Size: 23 to 26 inches high; 60 to 100 pounds
Color: Solid black or salt and pepper
Life span: 12 to 15 years
Health problems: Glaucoma, heart problems, epilepsy, progressive retinal atrophy, hip dysplasia, osteochondritis dissecans (OCD), allergies or skin problems.
The Giant Schnauzer is a spirited, lively dog with plenty of stamina. They are loyal and protective, courageous and eager. Some Giant Schnauzers may have a more laidback streak. Intelligent and high energy, you’ll need to give him enough physical and mental stimulation. The Giant Schnauzer learns quickly, but may be a little too determined making training difficult — but not impossible. Though he may outsize them, Giant Schnauzers get along with kids. They accept other playmates, but may too domineering or aggressive with a same sex canine. Generally a people dog, a stranger will probably beg to differ.

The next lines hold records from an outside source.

Crystal  Space group  System  Method  Remark  Result
HfZrO4  P-4m2  -  r2SCAN  -  lowest optical phonon frequency at Γ (imaginary shown as negative) 81.60 cm^-1; average κ_L at 300 K 3.730 W/mK; lattice thermal conductivity perpendicular to the c axis at 300 K 4.048 W/mK; lattice thermal conductivity in the c direction at 300 K 3.095 W/mK; mean phonon thermal conductivity κ_ph at 300 K, excluding phonon-isotope scattering 3.735 W/mK
cubic MoPtTi₂  No. 225  in the Hf₂MoPt lattice  PBEsol  -  lowest optical phonon frequency at Γ (imaginary shown as negative) 125.6 cm^-1
trigonal O₉Sr₃Ti₂Zr  No. 164  -  r2SCAN  -  lowest optical phonon frequency at Γ (imaginary shown as negative) 43.82 cm^-1; average ε_∞ 5.059; n_avg (long-wavelength limit, mean over directions) 2.249; extraordinary minus ordinary refractive index -0.003
BaTa2F6  P-31m  on the lattice of BaV2F6  r2SCAN  -  lowest optical phonon frequency at Γ (imaginary shown as negative) -143.1 cm^-1
orthorhombic silver orthothiophosphate  No. 31  (001) biaxial strain, ε_∥ = +1.5%, ε_⊥ = 0  PBEsol  -  lowest optical phonon frequency at Γ (imaginary shown as negative) 31.29 cm^-1
cubic Ag₆IrSc  No. 225  -  PET-MAD-S 1.6 (machine-learned potential)  -  lowest optical phonon frequency at Γ (imaginary shown as negative) 73.46 cm^-1
trigonal Hg₂S₃Te₃Zn₄  No. 156  -  PET-OMAD-S (machine-learned potential)  -  lowest optical phonon frequency at Γ (imaginary shown as negative) 12.21 cm^-1
Sc7InN8  Cmmm  -  PBEsol  -  lowest optical phonon frequency at Γ (imaginary shown as negative) 149.2 cm^-1; average κ_L at 300 K 15.83 W/mK; mean phonon thermal conductivity κ_ph at 300 K, excluding phonon-isotope scattering 15.85 W/mK
rhombohedral CaO₂Zn  No. 166  -  LDA  -  lowest optical phonon frequency at Γ (imaginary shown as negative) 127.4 cm^-1
cubic BiIn₄Sb₃  No. 215  (001) biaxial strain, ε_∥ = +4.5%, ε_⊥ = 0  LDA+SOC  -  lowest optical phonon frequency at Γ (imaginary shown as negative) 37.40 cm^-1
tetragonal GaMoY  No. 129  -  PBEsol  -  lowest optical phonon frequency at Γ (imaginary shown as negative) 100.4 cm^-1
SrCaO2  P4/mmm  at 4 GPa  PET-OMAD-S (machine-learned potential)  -  lowest optical phonon frequency at Γ (imaginary shown as negative) 147.4 cm^-1; average κ_L at 300 K 7.994 W/mK; lattice thermal conductivity perpendicular to the c axis at 300 K 8.553 W/mK; lattice thermal conductivity in the c direction at 300 K 6.875 W/mK; mean phonon thermal conductivity κ_ph at 300 K, excluding phonon-isotope scattering 8.047 W/mK
CaAgSi3  I4mm  -  PBEsol  -  lowest optical phonon frequency at Γ (imaginary shown as negative) 92.28 cm^-1; basal-plane resistivity due to electron-phonon scattering at 300 K 17.04 micro-ohm cm; phonon-limited resistivity along the c axis at 300 K 81.42 micro-ohm cm; electron-phonon coupling constant λ 0.619; electron mean free path (EMFP) at 300 K 7.664 nm
tetragonal Al₆CaPd  No. 123  ε_biax = -0.8% in the (001) plane  MACE-MPA-0 (machine-learned potential)  -  lowest optical phonon frequency at Γ (imaginary shown as negative) 94.17 cm^-1
monoclinic Pb₆S₃SnTe₄  No. 8  -  PET-MAD-S 1.6 (machine-learned potential)  -  lowest optical phonon frequency at Γ (imaginary shown as negative) 15.94 cm^-1
hexagonal perovskite Ba₅O₁₅Ta₄  -  -  PBEsol  -  lowest optical phonon frequency at Γ (imaginary shown as negative) 64.75 cm^-1; average ε_∞ 4.848; n_avg (long-wavelength limit, mean over directions) 2.202; extraordinary minus ordinary refractive index -0.115
cubic ordered Y₃Al₀.₅Ga₀.₅N  No. 225  +2.25% [110]/[001] shear strain  HSE06  -  lowest optical phonon frequency at Γ (imaginary shown as negative) 49.87 cm^-1
orthorhombic Nb₅Pt  No. 65  -  HSE06  -  lowest optical phonon frequency at Γ (imaginary shown as negative) 88.48 cm^-1
tetragonal Al₂MoZn  No. 119  -  HSE06  -  lowest optical phonon frequency at Γ (imaginary shown as negative) 159.9 cm^-1
Be5Se2Te3  I-4m2  -  PET-OMAD-S (machine-learned potential)  -  lowest optical phonon frequency at Γ (imaginary shown as negative) 67.95 cm^-1
monoclinic Ag₂Cl₄Pb  No. 12  -  r2SCAN  -  lowest optical phonon frequency at Γ (imaginary shown as negative) 23.80 cm^-1; average ε_∞ 3.848; n_avg (long-wavelength limit, mean over directions) 1.962
In4SSe3Te2  R3m  on the lattice of Sb4SSe3Te2  r2SCAN+D3(BJ)  -  lowest optical phonon frequency at Γ (imaginary shown as negative) -80.51 cm^-1
infinite-layer LaNiO₂  -  (001) biaxial strain, ε_∥ = -2.4%, ε_⊥ = 0  HSE06  doubtful  lowest optical phonon frequency at Γ (imaginary shown as negative) -201.5 cm^-1
tetragonal Rh₄W  No. 87  in the CrRh₄ lattice  PBEsol  -  lowest optical phonon frequency at Γ (imaginary shown as negative) 162.3 cm^-1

{"formula": "Na2ScInCl6", "sg": "R3", "case": "+0.75% uniaxial strain along [1-100]", "xc": "PBEsol", "energy relative to the unstrained cell [meV/atom]": 0.049, "uniaxial stress, positive in tension [GPa]": 0.118}
{"formula": "MgPtNiIn", "sg": "F-43m", "case": "-1% uniaxial strain along [111]", "xc": "PET-OMAD-S (machine-learned potential)", "energy relative to the unstrained cell [meV/atom]": 0.945, "uniaxial stress, positive in tension [GPa]": -1.993}
{"formula": "SrZnBiF", "sg": "P4/nmm", "case": "+0.5% biaxial strain in the (001) plane", "xc": "r2SCAN", "energy relative to the unstrained cell [meV/atom]": 0.309, "mean in-plane stress, positive in tension [GPa]": 0.425}
{"formula": "HgPb3Se2Te2", "sg": "Cmmm", "case": "-1.2% biaxial strain in the (010) plane", "xc": "GFN1-xTB (tight binding)", "energy relative to the unstrained cell [meV/atom]": 6.370, "mean in-plane stress, positive in tension [GPa]": -3.205}
{"formula": "L12 PtCo3", "case": "-2.4% biaxial strain in the (110) plane, other dimensions held", "xc": "MEAM (force field)", "energy relative to the unstrained cell [meV/atom]": 24.64, "mean in-plane stress, positive in tension [GPa]": -13.90}
{"formula": "Cs2NaZnF6", "sg": "Fm-3m", "case": "-0.5% biaxial strain in the (111) plane", "xc": "HSE06", "energy relative to the unstrained cell [meV/atom]": 0.180, "mean in-plane stress, positive in tension [GPa]": -0.361}
{"formula": "CoNi5", "sg": "P2/m", "case": "+0.5% biaxial strain in the (100) plane", "xc": "SevenNet-l3i5 (machine-learned potential)", "energy relative to the unstrained cell [meV/atom]": 0.649, "mean in-plane stress, positive in tension [GPa]": 1.920}
{"formula": "Fe2TeSeS2", "sg": "Pm", "case": "+3% biaxial strain in the (100) plane, other dimensions held", "xc": "PBEsol", "energy relative to the unstrained cell [meV/atom]": 26.60, "mean in-plane stress, positive in tension [GPa]": 8.589, "density of states within about 0.2 eV of the Fermi level [states/eV per atom]": 0.348}
{"formula": "Hf2FePtSb2", "sg": "I-42d", "case": "+1.2% biaxial strain in the (001) plane", "xc": "r2SCAN+rVV10", "energy relative to the unstrained cell [meV/atom]": 5.065, "mean in-plane stress, positive in tension [GPa]": 3.382}
{"formula": "Rh4NiCu5", "sg": "P3m1", "case": "+1% biaxial strain in the (0001) plane, other dimensions held", "xc": "PET-OMat-S (machine-learned potential)", "energy relative to the unstrained cell [meV/atom]": 3.388, "mean in-plane stress, positive in tension [GPa]": 4.066}
{"formula": "rock-salt CdS", "sg": "Fm-3m", "case": "+1.2% biaxial strain in the (111) plane", "xc": "r2SCAN", "energy relative to the unstrained cell [meV/atom]": 2.092, "mean in-plane stress, positive in tension [GPa]": 1.611}
{"formula": "Mg4CuGa", "sg": "I422", "case": "+2.4% biaxial strain in the (110) plane, other dimensions held", "xc": "PBEsol", "remark": "doubtful", "energy relative to the unstrained cell [meV/atom]": 7.803}
{"formula": "SnGe2SSe5", "sg": "Cm", "case": "+2.4% biaxial strain in the (001) plane, other dimensions held", "xc": "PET-OMat-S+D3(BJ) (machine-learned potential)", "energy relative to the unstrained cell [meV/atom]": 11.64, "mean in-plane stress, positive in tension [GPa]": 3.195}
{"formula": "Mn3Pt", "sg": "P-4m2", "case": "+3% biaxial strain in the (100) plane", "xc": "MACE-MPA-0 (machine-learned potential)", "remark": "doubtful", "energy relative to the unstrained cell [meV/atom]": 10.98, "mean in-plane stress, positive in tension [GPa]": 3.727}
{"formula": "Cs2PdS2", "sg": "Cmc21", "case": "-3.6% biaxial strain in the (100) plane, other dimensions held", "xc": "PET-OMat-S (machine-learned potential)", "energy relative to the unstrained cell [meV/atom]": 17.79, "mean in-plane stress, positive in tension [GPa]": -2.806}
{"formula": "ScIn3AlN5", "sg": "Imm2", "case": "+3% biaxial strain in the (001) plane, other dimensions held", "xc": "PBEsol", "energy relative to the unstrained cell [meV/atom]": 24.04, "mean in-plane stress, positive in tension [GPa]": 8.548}
{"formula": "Si5C2Ge3", "sg": "R3m", "case": "+6.75% shear strain between [11-20] and [1-100]", "xc": "MACE-MPA-0 (machine-learned potential)", "energy relative to the unstrained cell [meV/atom]": 5.602, "shear stress [GPa]": 1.595}
{"formula": "In4Al3Sb2As5", "sg": "R3m", "case": "-1.6% biaxial strain in the (10-10) plane", "xc": "r2SCAN", "energy relative to the unstrained cell [meV/atom]": 5.075, "mean in-plane stress, positive in tension [GPa]": -1.875}
{"formula": "PtCu3", "sg": "Pm-3m", "case": "+2% biaxial strain in the (110) plane", "xc": "PET-MAD-S 1.6 (machine-learned potential)", "energy relative to the unstrained cell [meV/atom]": 9.434, "mean in-plane stress, positive in tension [GPa]": 5.948}
{"formula": "D019 Ti3Al", "case": "-1.2% biaxial strain in the (10-10) plane", "xc": "EAM (force field)", "energy relative to the unstrained cell [meV/atom]": 3.507, "mean in-plane stress, positive in tension [GPa]": -2.772}
{"formula": "Cr2NbWN4", "sg": "P3m1", "case": "+0.8% biaxial strain in the (0001) plane", "xc": "r2SCAN", "remark": "doubtful", "energy relative to the unstrained cell [meV/atom]": 2.208}
{"formula": "Hf4N3", "sg": "C2/m", "case": "-2% biaxial strain in the (001) plane", "xc": "PET-OMAD-S (machine-learned potential)", "energy relative to the unstrained cell [meV/atom]": 12.50, "mean in-plane stress, positive in tension [GPa]": -8.069}
{"formula": "CuTa2O6", "sg": "P42/mnm", "case": "-3% uniaxial strain along [110]", "xc": "PET-OMat-S (machine-learned potential)", "energy relative to the unstrained cell [meV/atom]": 4.122, "uniaxial stress, positive in tension [GPa]": -4.979}
{"formula": "chalcopyrite AgInSe2", "sg": "I-42d", "case": "+0.5% biaxial strain in the (110) plane", "xc": "PBEsol", "energy relative to the unstrained cell [meV/atom]": 0.306, "mean in-plane stress, positive in tension [GPa]": 0.376}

The Giant Schnauzer coat is hard and wiry. They sport a cute beard, wise expression and a sturdy build. Grooming requires much attention, so be prepared before you bring this puppy home. He will need frequent regular brushings. His beard should be cleaned daily, his bottom hair should be kept trim; both for hygenic reasons. He’ll also need frequent clipping (about every few months) to avoid looking straggly.
The Giant Schnauzer is easily trainable, though his personality requires consistent and firm training. They require lots of socialization to avoid domineering others. Also take care to avoid him developing food and/or object aggression. This can be easily done by petting him as he eats or plays. They love to learn new skills, so feel free to give him a vast education. It’s especially common for them to bond to one family member. All family members should actively train and feed them. They may still favor one member, but you’re doing all you can and that’s all you can ask for. Begging should be strictly discouraged because once he’s full grown, stealing off your dinner plate will be easy. Crating while you’re away and he’s alone may keep him out of trouble. If you’re afraid of boredom, give him a toy or a peanut butter kong. He’ll be happy until you come home.